#### Exercise objective:
Of the entries below, return exactly those lines that fall between the one containing "k_film(2000 nm) 0.00 |" and the one containing "energy 0.00 eV |", the two end lines included.
··· Data for processing ···
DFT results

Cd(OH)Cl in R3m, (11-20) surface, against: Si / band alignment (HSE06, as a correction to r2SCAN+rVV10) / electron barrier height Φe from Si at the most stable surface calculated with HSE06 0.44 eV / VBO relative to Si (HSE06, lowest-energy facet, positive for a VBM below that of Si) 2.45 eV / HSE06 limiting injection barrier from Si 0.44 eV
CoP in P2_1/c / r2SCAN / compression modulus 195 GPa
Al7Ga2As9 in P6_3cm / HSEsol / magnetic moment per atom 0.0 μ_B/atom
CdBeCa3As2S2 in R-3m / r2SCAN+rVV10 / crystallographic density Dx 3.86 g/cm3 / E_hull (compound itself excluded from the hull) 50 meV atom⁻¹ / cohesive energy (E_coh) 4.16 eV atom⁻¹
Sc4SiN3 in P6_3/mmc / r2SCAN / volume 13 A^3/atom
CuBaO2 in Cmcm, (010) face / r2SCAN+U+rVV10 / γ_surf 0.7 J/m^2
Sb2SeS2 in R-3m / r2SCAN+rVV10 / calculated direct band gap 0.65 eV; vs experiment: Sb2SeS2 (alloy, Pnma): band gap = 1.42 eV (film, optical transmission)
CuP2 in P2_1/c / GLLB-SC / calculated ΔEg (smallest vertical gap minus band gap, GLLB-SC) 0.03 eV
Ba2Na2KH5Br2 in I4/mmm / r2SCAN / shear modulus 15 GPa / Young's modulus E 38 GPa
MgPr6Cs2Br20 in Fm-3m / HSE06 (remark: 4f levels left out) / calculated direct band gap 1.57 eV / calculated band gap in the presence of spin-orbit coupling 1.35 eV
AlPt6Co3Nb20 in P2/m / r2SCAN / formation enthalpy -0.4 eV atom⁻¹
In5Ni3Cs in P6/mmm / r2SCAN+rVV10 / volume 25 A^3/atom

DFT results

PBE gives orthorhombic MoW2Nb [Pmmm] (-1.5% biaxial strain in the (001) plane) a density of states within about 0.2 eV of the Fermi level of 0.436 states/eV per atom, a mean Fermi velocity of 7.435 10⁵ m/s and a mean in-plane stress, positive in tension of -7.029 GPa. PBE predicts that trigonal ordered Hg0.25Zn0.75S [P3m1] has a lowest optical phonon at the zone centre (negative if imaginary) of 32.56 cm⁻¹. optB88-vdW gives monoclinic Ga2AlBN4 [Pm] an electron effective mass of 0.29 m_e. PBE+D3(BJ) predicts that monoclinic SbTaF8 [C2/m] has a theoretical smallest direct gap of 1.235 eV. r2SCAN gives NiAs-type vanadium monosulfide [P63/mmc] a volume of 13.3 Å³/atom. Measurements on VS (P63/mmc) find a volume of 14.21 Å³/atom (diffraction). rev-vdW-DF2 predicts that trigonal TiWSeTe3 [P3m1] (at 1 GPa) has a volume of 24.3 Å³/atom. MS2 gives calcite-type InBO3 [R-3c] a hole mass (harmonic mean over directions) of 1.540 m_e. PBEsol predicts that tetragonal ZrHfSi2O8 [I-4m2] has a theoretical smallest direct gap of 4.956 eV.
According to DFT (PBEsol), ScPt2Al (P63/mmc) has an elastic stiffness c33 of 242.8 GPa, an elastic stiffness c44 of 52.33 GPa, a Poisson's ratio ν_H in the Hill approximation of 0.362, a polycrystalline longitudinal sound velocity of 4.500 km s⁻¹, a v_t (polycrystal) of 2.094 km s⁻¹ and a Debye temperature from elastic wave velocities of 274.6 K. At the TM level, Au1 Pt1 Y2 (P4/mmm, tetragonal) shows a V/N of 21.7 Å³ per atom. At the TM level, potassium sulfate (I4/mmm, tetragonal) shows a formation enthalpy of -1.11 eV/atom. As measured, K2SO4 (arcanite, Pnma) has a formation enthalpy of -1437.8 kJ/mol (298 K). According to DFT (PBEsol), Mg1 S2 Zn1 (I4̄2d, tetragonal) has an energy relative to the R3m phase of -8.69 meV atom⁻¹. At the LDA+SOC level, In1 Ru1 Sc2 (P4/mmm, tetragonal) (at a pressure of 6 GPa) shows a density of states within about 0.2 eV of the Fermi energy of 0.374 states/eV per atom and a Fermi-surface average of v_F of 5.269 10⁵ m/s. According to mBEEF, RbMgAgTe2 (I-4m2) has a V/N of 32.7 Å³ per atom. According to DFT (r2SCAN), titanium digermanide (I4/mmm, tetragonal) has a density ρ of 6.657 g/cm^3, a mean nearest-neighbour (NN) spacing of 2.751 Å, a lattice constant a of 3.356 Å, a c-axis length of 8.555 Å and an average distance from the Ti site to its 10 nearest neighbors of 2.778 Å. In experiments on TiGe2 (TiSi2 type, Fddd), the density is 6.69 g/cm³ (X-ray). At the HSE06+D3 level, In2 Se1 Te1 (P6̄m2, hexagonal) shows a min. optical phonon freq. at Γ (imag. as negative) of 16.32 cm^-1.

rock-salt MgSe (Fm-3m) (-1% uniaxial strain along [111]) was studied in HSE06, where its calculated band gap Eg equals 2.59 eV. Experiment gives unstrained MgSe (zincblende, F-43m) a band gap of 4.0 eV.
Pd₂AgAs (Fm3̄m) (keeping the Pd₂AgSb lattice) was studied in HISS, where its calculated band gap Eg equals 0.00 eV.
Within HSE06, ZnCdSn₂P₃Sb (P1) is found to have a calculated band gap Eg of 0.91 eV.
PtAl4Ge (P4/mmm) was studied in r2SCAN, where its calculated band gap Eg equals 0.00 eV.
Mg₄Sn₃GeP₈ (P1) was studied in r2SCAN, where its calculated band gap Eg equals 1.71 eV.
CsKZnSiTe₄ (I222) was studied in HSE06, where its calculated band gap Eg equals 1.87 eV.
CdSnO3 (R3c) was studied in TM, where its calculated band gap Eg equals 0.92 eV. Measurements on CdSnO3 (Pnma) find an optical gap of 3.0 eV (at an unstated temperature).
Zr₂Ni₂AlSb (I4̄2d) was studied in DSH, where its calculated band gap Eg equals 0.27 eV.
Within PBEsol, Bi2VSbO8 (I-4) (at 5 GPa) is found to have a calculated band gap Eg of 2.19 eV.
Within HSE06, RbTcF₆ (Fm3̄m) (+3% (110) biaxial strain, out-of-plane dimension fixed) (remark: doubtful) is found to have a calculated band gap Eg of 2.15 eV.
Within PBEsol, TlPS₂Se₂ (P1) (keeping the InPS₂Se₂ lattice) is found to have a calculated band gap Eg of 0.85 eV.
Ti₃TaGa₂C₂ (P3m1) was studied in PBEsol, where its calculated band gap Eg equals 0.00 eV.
···
··· Data for processing ···
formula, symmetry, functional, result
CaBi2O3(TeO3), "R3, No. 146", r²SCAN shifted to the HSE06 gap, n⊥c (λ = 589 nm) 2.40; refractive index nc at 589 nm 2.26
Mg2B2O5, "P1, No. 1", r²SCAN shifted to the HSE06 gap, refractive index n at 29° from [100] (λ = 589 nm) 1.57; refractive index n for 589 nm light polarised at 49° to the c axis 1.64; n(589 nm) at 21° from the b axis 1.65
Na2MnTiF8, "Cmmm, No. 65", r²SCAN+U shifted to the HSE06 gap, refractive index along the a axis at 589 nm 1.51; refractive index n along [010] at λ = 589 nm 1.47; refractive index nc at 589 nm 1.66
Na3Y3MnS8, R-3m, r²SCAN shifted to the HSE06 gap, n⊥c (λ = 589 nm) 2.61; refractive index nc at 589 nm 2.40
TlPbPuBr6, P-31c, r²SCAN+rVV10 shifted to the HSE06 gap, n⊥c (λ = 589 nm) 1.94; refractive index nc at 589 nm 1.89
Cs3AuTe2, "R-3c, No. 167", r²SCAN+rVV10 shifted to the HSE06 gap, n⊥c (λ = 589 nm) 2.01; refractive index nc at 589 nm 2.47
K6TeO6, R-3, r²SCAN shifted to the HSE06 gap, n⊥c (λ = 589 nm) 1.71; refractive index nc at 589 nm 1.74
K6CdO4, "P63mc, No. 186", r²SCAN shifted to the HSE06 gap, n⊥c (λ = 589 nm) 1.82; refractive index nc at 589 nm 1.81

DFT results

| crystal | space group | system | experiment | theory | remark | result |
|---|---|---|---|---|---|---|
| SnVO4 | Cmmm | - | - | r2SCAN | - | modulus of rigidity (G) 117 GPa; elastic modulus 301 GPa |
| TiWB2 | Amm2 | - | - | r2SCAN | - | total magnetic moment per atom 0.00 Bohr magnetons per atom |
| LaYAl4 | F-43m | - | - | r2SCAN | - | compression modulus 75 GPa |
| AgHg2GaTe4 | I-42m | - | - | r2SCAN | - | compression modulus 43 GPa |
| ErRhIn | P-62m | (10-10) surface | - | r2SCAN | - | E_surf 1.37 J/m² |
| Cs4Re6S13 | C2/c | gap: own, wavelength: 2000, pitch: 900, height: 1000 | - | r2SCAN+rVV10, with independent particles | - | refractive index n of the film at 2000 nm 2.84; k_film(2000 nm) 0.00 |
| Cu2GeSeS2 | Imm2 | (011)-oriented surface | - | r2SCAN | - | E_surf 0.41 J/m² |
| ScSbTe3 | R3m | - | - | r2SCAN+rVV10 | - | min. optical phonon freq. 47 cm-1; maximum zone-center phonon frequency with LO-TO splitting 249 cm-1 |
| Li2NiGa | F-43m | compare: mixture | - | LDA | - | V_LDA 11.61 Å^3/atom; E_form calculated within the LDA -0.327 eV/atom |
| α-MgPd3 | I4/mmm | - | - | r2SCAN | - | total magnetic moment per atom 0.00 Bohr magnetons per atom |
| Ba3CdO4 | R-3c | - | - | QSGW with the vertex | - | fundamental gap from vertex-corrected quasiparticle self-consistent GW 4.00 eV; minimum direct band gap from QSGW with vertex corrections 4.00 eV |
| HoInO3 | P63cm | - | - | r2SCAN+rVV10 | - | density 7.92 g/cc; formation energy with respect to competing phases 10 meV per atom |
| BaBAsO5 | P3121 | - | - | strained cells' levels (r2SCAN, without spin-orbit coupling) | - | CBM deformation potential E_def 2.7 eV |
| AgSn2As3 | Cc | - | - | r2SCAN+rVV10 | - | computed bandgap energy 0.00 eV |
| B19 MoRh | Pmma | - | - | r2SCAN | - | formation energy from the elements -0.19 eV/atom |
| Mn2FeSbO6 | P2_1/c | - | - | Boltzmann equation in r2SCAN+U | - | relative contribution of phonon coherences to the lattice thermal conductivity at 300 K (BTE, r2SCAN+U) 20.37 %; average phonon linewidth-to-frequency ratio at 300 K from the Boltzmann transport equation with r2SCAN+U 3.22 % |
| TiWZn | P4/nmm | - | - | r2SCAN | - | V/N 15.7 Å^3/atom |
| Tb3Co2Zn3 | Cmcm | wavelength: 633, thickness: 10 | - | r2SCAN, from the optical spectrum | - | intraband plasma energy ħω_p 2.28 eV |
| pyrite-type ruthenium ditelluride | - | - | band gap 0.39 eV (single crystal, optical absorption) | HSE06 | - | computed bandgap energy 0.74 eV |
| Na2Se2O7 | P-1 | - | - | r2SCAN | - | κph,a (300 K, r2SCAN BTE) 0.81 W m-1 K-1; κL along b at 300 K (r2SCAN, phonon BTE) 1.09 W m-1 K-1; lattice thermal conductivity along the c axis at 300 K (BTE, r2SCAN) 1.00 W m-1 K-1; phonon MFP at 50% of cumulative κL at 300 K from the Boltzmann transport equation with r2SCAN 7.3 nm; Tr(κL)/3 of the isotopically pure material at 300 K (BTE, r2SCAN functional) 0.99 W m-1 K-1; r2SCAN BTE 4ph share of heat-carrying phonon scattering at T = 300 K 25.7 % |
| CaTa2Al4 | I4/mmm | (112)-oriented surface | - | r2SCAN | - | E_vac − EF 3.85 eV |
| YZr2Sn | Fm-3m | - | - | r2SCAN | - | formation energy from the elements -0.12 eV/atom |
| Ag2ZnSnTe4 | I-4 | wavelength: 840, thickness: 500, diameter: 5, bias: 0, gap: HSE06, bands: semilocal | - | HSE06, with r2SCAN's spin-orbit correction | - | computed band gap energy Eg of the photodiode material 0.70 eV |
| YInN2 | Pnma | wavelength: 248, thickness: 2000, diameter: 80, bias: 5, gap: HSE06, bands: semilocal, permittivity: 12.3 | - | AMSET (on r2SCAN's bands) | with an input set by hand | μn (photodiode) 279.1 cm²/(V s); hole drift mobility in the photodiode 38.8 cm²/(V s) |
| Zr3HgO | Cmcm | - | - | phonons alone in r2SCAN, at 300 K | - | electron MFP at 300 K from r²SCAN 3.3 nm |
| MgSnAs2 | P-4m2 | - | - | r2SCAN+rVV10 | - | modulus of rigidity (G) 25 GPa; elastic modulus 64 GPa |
···
#### Result for this exercise:
| Cs4Re6S13 | C2/c | gap: own, wavelength: 2000, pitch: 900, height: 1000 | - | r2SCAN+rVV10, with independent particles | - | refractive index n of the film at 2000 nm 2.84; k_film(2000 nm) 0.00 |
| Cu2GeSeS2 | Imm2 | (011)-oriented surface | - | r2SCAN | - | E_surf 0.41 J/m² |
| ScSbTe3 | R3m | - | - | r2SCAN+rVV10 | - | min. optical phonon freq. 47 cm-1; maximum zone-center phonon frequency with LO-TO splitting 249 cm-1 |
| Li2NiGa | F-43m | compare: mixture | - | LDA | - | V_LDA 11.61 Å^3/atom; E_form calculated within the LDA -0.327 eV/atom |
| α-MgPd3 | I4/mmm | - | - | r2SCAN | - | total magnetic moment per atom 0.00 Bohr magnetons per atom |
| Ba3CdO4 | R-3c | - | - | QSGW with the vertex | - | fundamental gap from vertex-corrected quasiparticle self-consistent GW 4.00 eV; minimum direct band gap from QSGW with vertex corrections 4.00 eV |
| HoInO3 | P63cm | - | - | r2SCAN+rVV10 | - | density 7.92 g/cc; formation energy with respect to competing phases 10 meV per atom |
| BaBAsO5 | P3121 | - | - | strained cells' levels (r2SCAN, without spin-orbit coupling) | - | CBM deformation potential E_def 2.7 eV |
| AgSn2As3 | Cc | - | - | r2SCAN+rVV10 | - | computed bandgap energy 0.00 eV |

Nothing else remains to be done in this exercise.